The research supports the fact that millennials increasingly want to spend on experiential activities, not on ‘stuff’ (Eventbrite, 2014):

  • 78% of millennials would prefer to spend their money on an experience than a possession.
  • 82% went to a live event, such as concerts and festivals, in the previous year
  • 72% said they plan to increase spending on such outings

 

Festivals cut it

Festivals embody all that millennials love about experiences, as J. Walter Thompson’s research into festivals in February 2016 highlighted…
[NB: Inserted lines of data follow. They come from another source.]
Computed values

Formula & Symmetry & Case & Method & Remark & Result & measured \\
\hline
Ni2In3 & P-3m1 & (0001) surface, 21.5 Å film & DFT (PBE) & - & mean distance to the nearest neighbour 2.661 Å; distance between the film's outermost nuclei 19.87 Å; shortest distance between two atoms 2.636 Å & - \\
HfZr$_2$TiN$_4$ & R3m, #160 & neutral vacancy on the hafnium sublattice, 32 atoms/cell & DFT (PBEsol) & - & mean outward shift of the defect site's first shell of neighbours 0.089 Å; largest shift of a host atom 0.114 Å & - \\
InGaAlSbAs2 & C2 & - & SCAN & doubtful: it includes the strain energy of another functional's geometry & energy of mixing from InGaAlSb3 and InGaAlAs3 in the Imm2 structure 13.54 meV/atom & - \\
chalcopyrite MgSnAs2 & I-42d & (110) surface, 8.7 Å film & PET-OMat-S+D3(BJ) (machine-learned potential) & - & surface energy 0.73 J/m² & - \\
In$_2$GaAlN$_4$ & I$\bar{4}$, #82 & - & DFT (r2SCAN) & - & computed widest gap near the Fermi level 1.343 eV; computed gap between filled and empty levels 1.343 eV & - \\
SrZrAs$_2$ & R$\bar{3}$m, #166 & - & PBE+rVV10L & - & density of states within about 0.4 eV of the Fermi level 0.200 states/eV per atom & - \\
SnMgO$_2$ & P2$_1$/m, #11 & antimony-for-tin substitution, 1 out of 8 & WC & doubtful: the moment doesn't fit the electron count, so bands are partly filled on this k-mesh & net spin moment of the cell 0.554 μB; largest spin moment on one atom 0.103 μB & - \\
Na$_3$AgIn$_2$ & Fd$\bar{3}$m, #227 & lead-for-indium substitution, 1 out of 8 & DFT (PBEsol) & - & density of states within about 0.4 eV of the Fermi level 0.343 states/eV per atom & - \\
ilmenite-type ZnTiO$_3$ & - & (0001)-oriented surface, thickness t = 13.8 Å & DFT (PBEsol) & - & surface energy 0.64 J/m² & - \\
fcc Au & - & (110)-oriented surface, thickness t = 13.0 Å & DFT (PBEsol) & - & work function 5.00 eV & work function 5.37 eV (fcc, (110) face) \\
PbF2 & Fm-3m & Ag substituting for Pb, 1 in 8 & DFT (r2SCAN) & doubtful: it includes the strain energy of another functional's geometry & substitution energy 4.65 eV & - \\
Sr$_2$NbTiO$_6$ & P4/mmm, #123 & neutral vacancy on the oxygen sublattice (next to 1 Nb and 1 Ti), vs. pure elements, 30 atoms/cell & DFT (PBEsol) & - & defect formation energy 6.29 eV & - \\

  • 51% of millennials go to these events “to experience something new.”
  • Average annual individual spend on festivals totals almost £200 each year
  • Three in four millennials go to at least one festival every year
  • 25% go to four festivals or more each year
  • More than a third have travelled abroad to visit a festival.

 

Experiential rewards work in business too

This desire spills over into the workplace. As Debra Corey, group reward director at Reward Gateway says, “Experiential recognition is just what you’d think it is, rewarding and recognising employees with experiences. This is a growing industry, and will most likely continue to grow as studies show that experiences bring people more happiness than possessions.”

 

Personalised rewards make millennials feel valued

As Jeremy Boudinet, director of marketing at US sales performance software platform, Ambition noted in his blog post earlier this year, “If you can’t promote an employee, the next best thing is to give him or her a thoughtful, personalised reward that sends the message: ‘We recognise how well you’re performing. You’re going places with this company.’”

 

Don’t ignore what’s in front of you

While it is impossible to generalise about an entire generation, some clear traits have emerged from the extensive research carried out on millennials, and they can’t be ignored.

They do things differently from previous generations, that much is true – their attitudes, expectations and needs contrast sharply in some areas to those before them- but they are also keen to learn and are alive with ideas.

Empathise with your millennial workforce. Offer them an alternative to the traditional employment structure and you might just find yourself ahead of the game.